Once all lists have been sorted, both lists would be gone through a first time simultaneously, and the supply and demand at each price would be compared. If there was an excess in demand, the orders would be dealt with the most prestigous countries buying first until supply was depleted. During this "opening call" (a term from the stock market), excess equal orders could easily be filtered away. Of course this part of the WM needs to have it so that prices only can be set a fixed levels (every integer from 1 to 100 for example), so that orders can be somewhat equal.
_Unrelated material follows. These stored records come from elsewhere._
Relaxed structures from a DFT study of Al substituting for Ni at the Σ9 (221)[1-10] symmetric tilt grain boundary in CsCl-type NiAl

They can include metastable forms and reference structures, such as a clean host or a free molecule. Learned potentials proposed many of the starting structures, and made any amorphous part.

A periodic cell (85 Al and 83 Ni atoms), relaxed in r2SCAN with the first 21 atoms held:
168
Lattice="6.075 6.075 0 -6.075 6.075 0 0 0 27.7289" pbc="T T T"
Al -4.05 4.291 0.31
Al 0 4.291 0.31
Al 4.05 4.291 0.31
Ni 0 2.107 1.282
Ni -4.05 6.519 1.345
Ni 0 6.519 1.345
Ni 4.05 6.519 1.345
Ni -2.025 8.182 1.282
Ni 2.025 8.182 1.282
Ni -2.025 4.365 26.165
Ni 2.025 4.366 26.165
Ni 0 10.44 26.165
Ni -4.05 5.968 26.339
Ni 0 5.968 26.339
Ni 4.05 5.968 26.339
Al -2.025 2.268 27.45
Al 2.025 2.268 27.45
Al 0 8.343 27.45
Al 0 0.327 27.491
Al -2.025 6.402 27.491
Al 2.025 6.402 27.491
Al -2.025 5.579 2.274
Al 2.024 5.578 2.274
Al 0 11.656 2.273
Al -2.025 2.736 2.737
Al 2.024 2.736 2.737
Ni -4.052 4.204 2.729
Ni -0.002 4.202 2.732
Ni 4.048 4.204 2.729
Al -0.001 8.812 2.736
Ni -2.025 7.661 3.648
Ni 2.024 7.66 3.648
Ni -0.001 1.586 3.651
Al -4.05 6.26 3.992
Al 0 6.259 3.993
Al 4.049 6.26 3.992
Ni -2.025 4.808 4.521
Ni 2.022 4.808 4.521
Ni -0.002 10.884 4.516
Al -0.001 3.519 5.026
Al -2.027 9.596 5.02
Al 2.025 9.595 5.02
Ni -2.027 2.164 5.422
Ni 2.025 2.164 5.422
Ni -0.001 8.242 5.415
Al -0.001 0.802 5.938
Al -2.024 6.878 5.936
Al 2.023 6.878 5.936
Ni -4.047 5.543 6.389
Ni -0.001 5.542 6.394
Ni 4.046 5.543 6.389
Al -2.025 4.185 6.894
Al 2.021 4.185 6.895
Al -0.001 10.266 6.883
Ni -0.002 2.828 7.382
Ni -2.028 8.911 7.372
Ni 2.024 8.911 7.372
Al -4.051 7.571 7.818
Al -0.002 7.577 7.811
Al 4.046 7.571 7.819
Ni -0.002 0.139 8.341
Ni -2.022 6.215 8.336
Ni 2.018 6.215 8.336
Al -4.047 4.867 8.761
Al -0.002 4.861 8.766
Al 4.042 4.867 8.761
Ni -2.025 3.547 9.281
Ni 2.021 3.547 9.28
Ni -0.002 9.644 9.251
Al -2.03 8.212 9.742
Al 2.024 8.212 9.742
Al -0.003 2.125 9.757
Ni -4.048 6.847 10.13
Ni 4.041 6.848 10.131
Ni -0.003 6.853 10.117
Al -2.026 5.592 10.857
Al 2.019 5.592 10.858
Al -0.003 11.679 10.863
Ni -4.045 4.134 11.065
Ni -0.002 4.11 11.063
Ni 4.04 4.134 11.065
Al -0.004 8.913 11.537
Al -2.029 2.803 11.613
Al 2.021 2.803 11.613
Ni -0.005 1.739 12.298
Ni -2.012 7.811 12.259
Ni 2.003 7.811 12.258
Ni -0.004 6.161 12.415
Ni -4.057 6.209 12.451
Ni 4.049 6.209 12.452
Al -0.004 3.857 13.563
Al -2.031 5.799 13.607
Al 2.023 5.8 13.608
Al -2.048 9.895 13.556
Al 2.039 9.895 13.556
Al -0.004 11.836 13.613
Al -0.004 7.908 13.965
Al -4.087 7.896 14.161
Al 4.078 7.896 14.161
Ni -1.986 4.022 15.143
Ni 1.978 4.022 15.143
Ni -4.105 5.642 15.142
Ni 4.098 5.642 15.141
Ni -0.004 5.786 15.19
Ni -0.004 9.99 15.157
Al -0.003 0.472 16.164
Al -2.123 6.435 16.159
Al 2.117 6.436 16.159
Al -0.003 8.038 16.54
Al -0.002 3.334 16.58
Ni -4.052 7.942 16.593
Ni 4.049 7.942 16.593
Al -2.155 9.55 16.593
Al 2.15 9.549 16.595
Ni -1.969 4.468 17.585
Ni 1.966 4.469 17.585
Ni -0.001 10.504 17.552
Al -0.003 5.839 17.934
Al -4.057 5.915 17.918
Al 4.052 5.915 17.918
Ni -1.947 7.427 18.312
Ni 1.943 7.425 18.314
Ni -0.003 1.279 18.408
Al -2.043 2.527 18.918
Al 2.038 2.528 18.918
Al -0.002 8.678 19.072
Ni -0.002 3.879 19.349
Ni -2.045 10.006 19.311
Ni 2.042 10.005 19.311
Al -2.026 5.297 19.836
Al 2.021 5.297 19.837
Al -0.002 11.347 19.838
Ni -4.068 6.596 20.317
Ni -0.002 6.608 20.31
Ni 4.064 6.597 20.317
Al -0.002 1.882 20.8
Al -2.034 7.966 20.781
Al 2.029 7.966 20.781
Ni -2.023 3.24 21.263
Ni 2.018 3.24 21.263
Ni -0.003 9.335 21.362
Al -4.044 4.576 21.722
Al -0.002 4.58 21.724
Al 4.038 4.576 21.722
Ni -2.029 5.947 22.239
Ni 2.023 5.947 22.24
Ni -0.003 12.009 22.249
Al -4.051 7.296 22.67
Al -0.003 7.287 22.675
Al 4.047 7.296 22.67
Ni -0.002 2.531 23.184
Ni -2.027 8.609 23.185
Ni 2.023 8.609 23.185
Al -2.025 3.95 23.648
Al 2.022 3.95 23.648
Al -0.002 10.033 23.685
Ni -4.047 5.308 24.029
Ni -0.002 5.303 24.035
Ni 4.043 5.309 24.029
Al -0.001 0.496 24.756
Al -2.026 6.568 24.753
Al 2.023 6.568 24.753
Ni -4.05 8.038 24.968
Ni -0.003 8.036 24.976
Ni 4.045 8.038 24.968
Al -0.001 3.268 25.519
Al -2.028 9.346 25.52
Al 2.026 9.345 25.52

A periodic cell (84 Al and 84 Ni atoms), relaxed in r2SCAN with the first 21 atoms held:
168
Lattice="6.075 6.075 0 -6.075 6.075 0 0 0 27.7289" pbc="T T T"
Al -4.05 4.291 0.31
Al 0 4.291 0.31
Al 4.05 4.291 0.31
Ni 0 2.107 1.282
Ni -4.05 6.519 1.345
Ni 0 6.519 1.345
Ni 4.05 6.519 1.345
Ni -2.025 8.182 1.282
Ni 2.025 8.182 1.282
Ni -2.025 4.365 26.165
Ni 2.025 4.366 26.165
Ni 0 10.44 26.165
Ni -4.05 5.968 26.339
Ni 0 5.968 26.339
Ni 4.05 5.968 26.339
Al -2.025 2.268 27.45
Al 2.025 2.268 27.45
Al 0 8.343 27.45
Al 0 0.327 27.491
Al -2.025 6.402 27.491
Al 2.025 6.402 27.491
Al -2.025 5.585 2.284
Al 2.025 5.585 2.284
Al 0 11.66 2.284
Al -2.026 2.736 2.743
Al 2.024 2.736 2.743
Ni -4.052 4.203 2.739
Ni -0.002 4.204 2.739
Ni 4.048 4.204 2.739
Al -0.001 8.811 2.743
Ni -0.001 1.59 3.661
Ni -2.026 7.665 3.661
Ni 2.024 7.665 3.661
Al -4.05 6.261 4.008
Al 0 6.261 4.007
Al 4.05 6.261 4.008
Ni -2.026 4.811 4.534
Ni 2.023 4.811 4.534
Ni -0.002 10.886 4.534
Al -0.001 3.523 5.04
Al -2.026 9.598 5.04
Al 2.024 9.598 5.04
Ni -2.026 2.167 5.439
Ni 2.024 2.166 5.439
Ni -0.001 8.241 5.439
Al -0.001 0.805 5.956
Al -2.026 6.88 5.955
Al 2.024 6.88 5.955
Ni -4.05 5.544 6.413
Ni 0 5.544 6.413
Ni 4.049 5.544 6.413
Al -2.026 4.188 6.915
Al 2.024 4.188 6.915
Al -0.001 10.263 6.915
Ni -0.002 2.834 7.4
Ni -2.027 8.909 7.4
Ni 2.023 8.909 7.401
Al -4.052 7.574 7.841
Al -0.001 7.574 7.841
Al 4.049 7.574 7.841
Ni -0.001 0.142 8.364
Ni -2.026 6.217 8.364
Ni 2.024 6.217 8.364
Al -4.052 4.865 8.79
Al -0.002 4.866 8.79
Al 4.048 4.865 8.79
Ni -2.026 3.551 9.305
Ni 2.023 3.551 9.305
Ni -0.001 9.625 9.306
Al -0.002 2.134 9.781
Al -2.027 8.209 9.781
Al 2.023 8.209 9.781
Ni -4.052 6.852 10.157
Ni -0.002 6.852 10.156
Ni 4.048 6.852 10.157
Al -2.027 5.593 10.884
Al 2.023 5.593 10.884
Al -0.002 11.668 10.884
Ni -4.051 4.126 11.096
Ni -0.001 4.125 11.096
Ni 4.05 4.126 11.096
Al -2.027 2.814 11.644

After the opening call the order list for demand would be iterated from as it was sorted, that is from highest to lowest price. Countries with higher prestige would go first here within each price group. For each buying order the supply list would be iterated through for selling orders have a price of less than the buying order, but still from lowest to the highest possible price. If the quantity of the selling orders on one price level were not enough, the orders of the next price level are taken into consideration.
All of this might sound confusing, but consider the example scenario I have made beneith:
Fictional market for wheat, with very few orders and without the prestige factor (= simplification):
Initial orders:
Buying orders (quantity, price):
B1: 100, 15
B2: 150, 13
B3: 100, 12
B4: 200, 10
Buying price: 15
Selling orders (quantity, price):
S1: 100, 16
S2: 200, 14
S3: 200, 12
S4: 50, 11
Selling price: 11
Orders after opening call:
Buying orders (quantity, price):
B1: 100, 15
B2: 150, 13
B3: 200, 10
Selling orders (quantity, price):
S1: 100, 16
S2: 200, 14
S3: 100, 12
S4: 50, 11
Left-over orders after the second order handling phase:
Buying orders (quantity, price):
B1: 100, 13
B3: 200, 10
Selling orders (quantity, price):
S1: 100, 16
S2: 200, 14
As can be seen from the highly simplified example above, the only remaining orders are the ones of the countries that did not offer particulary attracting orders in their respective categories. In order to get the most goods sold at the next month's world market, prices would have to converge to a very few levels (except with a few distinguished orders that are needed to be instantaneous).
How does my world market system solve the excess supply in some areas? Well, basically if there is too much supply, AIs and players will have to decrease prices to compete. When prices drop less profit from the excess products will be received, and might even be turned into losses. This will in turn force the most inefficient producers to shut down, because they will be making the most losses. The end result is that supply will decrease and prices stop falling, to eventually rise again if demand grows.